(Beginning of Text excerpt)
Reputation: 173
I am trying to fetch a subset of records from a CSV stored in an S# bucket using the following code:
s3 = boto3.client('s3')
bucket = bucket
file_name = file
sql_stmt = """SELECT S.* FROM s3object S LIMIT 10"""
req = s3.select_object_content(
Bucket=bucket,
Key=file,
ExpressionType='SQL',
Expression=sql_stmt,
InputSerialization = {'CSV': {'FileHeaderInfo': 'USE'}},
OutputSerialization = {'CSV': {}},
)
records = []
for event in req['Payload']:
if 'Records' in event:
records.append(event['Records']['Payload'])
elif 'Stats' in event:
stats = event['Stats']['Details']
file_str = ''.join(r.decode('utf-8') for r in records)
select_df = pd.read_csv(StringIO(file_str))
df = pd.DataFrame(select_df)
print(df)
This successfully yields the records but misses out on headers.
I read here S3 Select CSV Headers that S3 Select does not yield headers at all. So, is it possible to retrieve the headers of a CSV file in S3 in any other way?
Upvotes: 5
Views: 6209
Reputation: 543
To short,
FileHeaderInfo (string) -- Describes the first line of input.
Valid values are:
NONE : First line is not a header.
IGNORE : First line is a header, but you can't use the header values to indicate the column in an expression. You can use column position (such as _1, _2, …) to indicate the column (SELECT s._1 FROM OBJECT s ).
Use : First line is a header, and you can use the header value to identify a column in an expression (SELECT "name" FROM OBJECT ).
Upvotes: 2
Reputation: 303
Red Boy's solution doesn't allow you to use the column names in the query and instead, you have to use the column indexes. This wasn't good for me so my solution was to do another query to only get the headers and concatenate them with the actual query result. This is on JavaScript but the same should apply to Python:
const params = {
Bucket: bucket,
Key: "file.csv",
ExpressionType: 'SQL',
Expression: `select * from s3object s where s."date" >= '${fromDate}'`,
InputSerialization: {'CSV': {"FileHeaderInfo": "USE"}},
OutputSerialization: {'CSV': {}},
};
//s3 select doesn't return the headers, so need to run another query to only get the headers (see '{"FileHeaderInfo": "NONE"}')
const headerParams = {
Bucket: bucket,
Key: "file.csv",
ExpressionType: 'SQL',
Expression: "select * from s3object s limit 1", //this will only get the first record of the csv, and since we are not parsing headers, they will be included
InputSerialization: {'CSV': {"FileHeaderInfo": "NONE"}},
OutputSerialization: {'CSV': {}},
};
//concatenate header + data -- getObject is a method that handles the request
return await this.getObject(s3, headerParams) + await this.getObject(s3, params);
Upvotes: 2
Reputation: 5729
Change InputSerialization={'CSV': {"FileHeaderInfo": "Use"}},
TO InputSerialization={'CSV': {"FileHeaderInfo": "NONE"}},
Then, it will print full content, including the header
.
Explanation:
FileHeaderInfo
accepts one of "NONE" OR "USE" OR "IGNORE".
Use NONE
option rather then USE
, it will then print header
as well, as NONE
tells that you need header
as well for processing
.
Here is reference. https://boto3.amazonaws.com/v1/documentation/api/latest/reference/services/s3.html#S3.Client.select_object_content
I hope it helps.
Upvotes: 2
(End of Text excerpt)
To do: Using the forum thread on retrieving CSV headers with S3 Select, explain in one to three sentences why the author of the JavaScript code did not adopt Red Boy's solution and what that author did instead.
(Beginning of Information shown)
Crystal; Symmetry; Functional; Result; measured
beta-quartz BeF2; -; PBE; energy relative to the P3121 structure 0.73 meV/atom; -
PbCaTi2O6; P4/mmm, tetragonal; mBJ; hole mass (harmonic mean over directions) 0.572 m_e; -
GeO2; I-4m2, tetragonal; MACE-MPA-0 (machine-learned potential); formation energy -1.8 eV/atom; GeO2 (phase not stated): formation enthalpy = -535 kJ/mol, or -1.85 eV/atom
YVO3; Imma, orthorhombic; CHGNet 0.3.0 (machine-learned potential); lowest optical phonon at the zone centre (negative if imaginary) -46.94 cm⁻¹; -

Computed values

* V-Ru-Ag-Zn compound VRuAgZn (space group F-43m): r2SCAN meta-GGA mean density of states in a window of roughly ±0.2 eV centred on EF 0.678 states/eV per atom, ⟨vF⟩ 3.174 10⁵ m/s, spin polarization near the Fermi level 30.22 %, maximum spin magnetic moment on a single atom 1.798 Bohr magnetons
(End of Information shown)
Exercise answer: Red Boy's solution does not allow column names to be used in the query and requires column indexes, which was not good for the author. The author instead ran another query to get only the headers and concatenated them with the actual query result.